I would say if you are thinking in those terms then track what you have been doing with regards to enabling the team. Question your own beliefs and ask people that have solid experience whether those actions were useful, insufficient, or potentially counter-productive. If nothing of note to adjust from your side, then question how the organisation recognizes and reward great contributions. It isn't just about compensation and benefits, but it plays a part. You may not have a say in it, but you do.

Measurement of productivity ends up like Schrödinger’s cat in this domain. It does make sense though, to think of productivity at the macro level, the team's overall throughput, how it trends.
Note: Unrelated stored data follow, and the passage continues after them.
O 12.39 6.964 10.371
In 5.24 7.212 10.361
O 11.69 0.575 10.496
In 5.534 0.275 10.554
In 3.214 10.429 10.585
In 8.178 2.286 10.685
Zn 11.125 5.493 10.74
O 12.144 3.771 10.76
In 11.823 9.009 10.965
O 1.578 11.93 10.987
O 7.485 7.694 11.06
In 1.365 7.153 11.201
In 10.196 12.322 11.22
O 0.968 1.803 11.28
Ga 12.286 2.048 11.423
O 6.187 2.139 11.401
O 12.002 11.117 11.431
O 5.854 5.467 11.573
O 0.754 9.079 11.609
O 3.519 7.39 11.714
O 8.983 0.716 11.758
In 1.711 3.667 11.799
In 8.009 5.708 11.872
O 3.808 3.64 12.029
In 8.642 9.27 11.986
O 3.75 0.66 12.085
O 6.427 12.402 12.108
O 8.555 3.712 12.187
O 3.977 10.273 12.423
O 1.653 5.645 12.575
O 10.421 5.749 12.61
In 0.806 10.823 12.703
O 9.371 11.164 12.744
In 3.988 5.618 12.8
O 10.583 8.795 12.843
Zn 4.808 2.22 12.999
O 11.627 2.198 13.119

A periodic cell (Ga12In48NO101Zn12, net moment 1 μB), relaxed in HSE06:
174
Lattice="13.1745 0 0 0 13.1745 0 0 0 13.1745" pbc="T T T"
O 7.012 9.464 0.065
In 7.738 0.318 0.199
In 10.262 3.795 0.233
Zn 3.617 8.698 0.323
In 5.646 11.055 0.317
O 1.209 12.703 0.433
Ga 2.896 0.198 0.472
Ga 10.939 7.179 0.502
O 7.781 6.581 0.554
O 1.364 3.47 0.803
O 4.883 7.15 0.839
O 12.736 7.244 0.753
Ga 6.583 7.93 0.894
Ga 10.723 10.704 0.855
O 6.228 1.786 1.119
O 12.628 10.38 1.147
In 0.539 5.443 1.206
O 2.102 9.71 1.285
O 8.932 1.56 1.423
O 3.467 1.679 1.411
Zn 12.945 2.548 1.352
O 4.057 12.231 1.374
O 11.237 12.451 1.422
O 3.823 4.728 1.563
O 6.987 12.232 1.737
O 11.973 4.332 1.767
O 9.181 4.299 1.949
O 4.793 9.75 1.856
In 0.429 8.654 2.139
In 0.045 12.362 2.109
Zn 5.392 0.318 2.206
In 7.561 2.986 2.201
Ga 2.868 3.221 2.178
O 10.159 7.239 2.168
O 9.675 10.188 2.318
O 1.56 6.76 2.381
Ga 3.222 10.832 2.379
In 10.462 0.774 2.542
In 5.116 5.949 2.602
In 8.389 6.248 2.58
O 12.687 1.186 2.711
O 6.788 7.737 2.752
Zn 8.305 11.459 2.993
O 6.794 4.899 3.154
O 1.803 12.007 3.16
Ga 10.292 8.739 3.275
O 1.505 3.28 3.489
In 10.791 4.317 3.513
O 12.082 8.799 3.569
In 5.562 9.24 3.728
O 4.149 3.268 3.835
O 4.234 7.447 3.792
Ga 2.338 7.134 3.945
N 10.16 2.337 3.952
O 4.902 0.399 4.082
O 9.548 12.71 4.081
O 7.148 2.401 4.176
O 1.531 8.747 4.192
O 3.939 10.796 4.199
O 6.979 10.76 4.344
O 9.354 5.545 4.442
In 0.016 2.089 4.546
Ga 5.361 2.149 4.617
O 9.227 8.388 4.704
In 2.779 12.857 4.793
O 12.32 3.953 4.91
In 2.618 3.834 5.139
O 2.738 5.87 5.169
In 8.809 1.377 5.281
Zn 2.47 9.95 5.333
In 7.693 4.646 5.352
Zn 12.661 8.632 5.386
In 5.827 12.117 5.519
O 12.516 0.362 5.575
O 1.807 1.382 5.686
O 6.062 8.444 5.722
In 10.884 12.15 5.675
In 4.68 6.752 5.751
In 7.989 9.563 5.877
O 5.86 5.163 6.115
Zn 9.743 7.029 6.106
O 11.83 10.375 6.184
O 1.655 11.609 6.228
O 7.227 0.337 6.263
Zn 12.208 5.198 6.332
O 5.161 2.359 6.435
O 11.713 7.135 6.386
O 4.148 12.932 6.49
O 8.349 3.054 6.58
O 9.264 11.064 6.611
O 9.903 0.46 6.907
O 0.96 8.661 6.909
O 3.69 9.828 6.915
Ga 0.497 0.545 7.108
O 2.679 3.676 7.146
O 8.47 5.798 7.118
O 6.606 10.851 7.236
O 3.671 7.21 7.433
In 3.443 1.789 7.472
O 9.039 8.516 7.486
In 0.234 10.57 7.537
In 6.796 2.088 7.647
O 0.586 5.504 7.553
In 5.507 9.105 7.724
In 3.16 11.723 7.817
O 12.785 2.024 7.915
In 8.161 12.391 7.856
O 11.296 4.669 8.002
Zn 6.257 5.427 8.014
Ga 2.582 8.623 8.035
In 12.917 7.342 8.227
In 10.287 10.05 8.211
O 12.679 12.445 8.212
O 2.024 0.434 8.297
In 9.309 4.268 8.261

Keeping along a measure of how that team is maturing even if results wise it seems nothing like reMarkable is coming out yet. Without loosing sight of quality, itself measured by looking at the target audience's satisfaction. No audience yet? Try to use the system yourself. Even early on, some pieces should be ready. If not, then try harder.

Finally, don't consider mimicking Amazon and its factory-era management style. Bezos can pull this off, not many other leaders can. Even then, this culture comes with a lot of churn, attrition wounds, risks in the longer run, and questionable ethics may slip through the cracks due to some misunderstandings.

if you can't reasonably do anything positive about a thing, better let it be. Someone else may, and, if all you may have is either a bag of fruits, or some spaceship looking thingy, you better favor the bag of fruits. No matter how hard or well people convince you otherwise.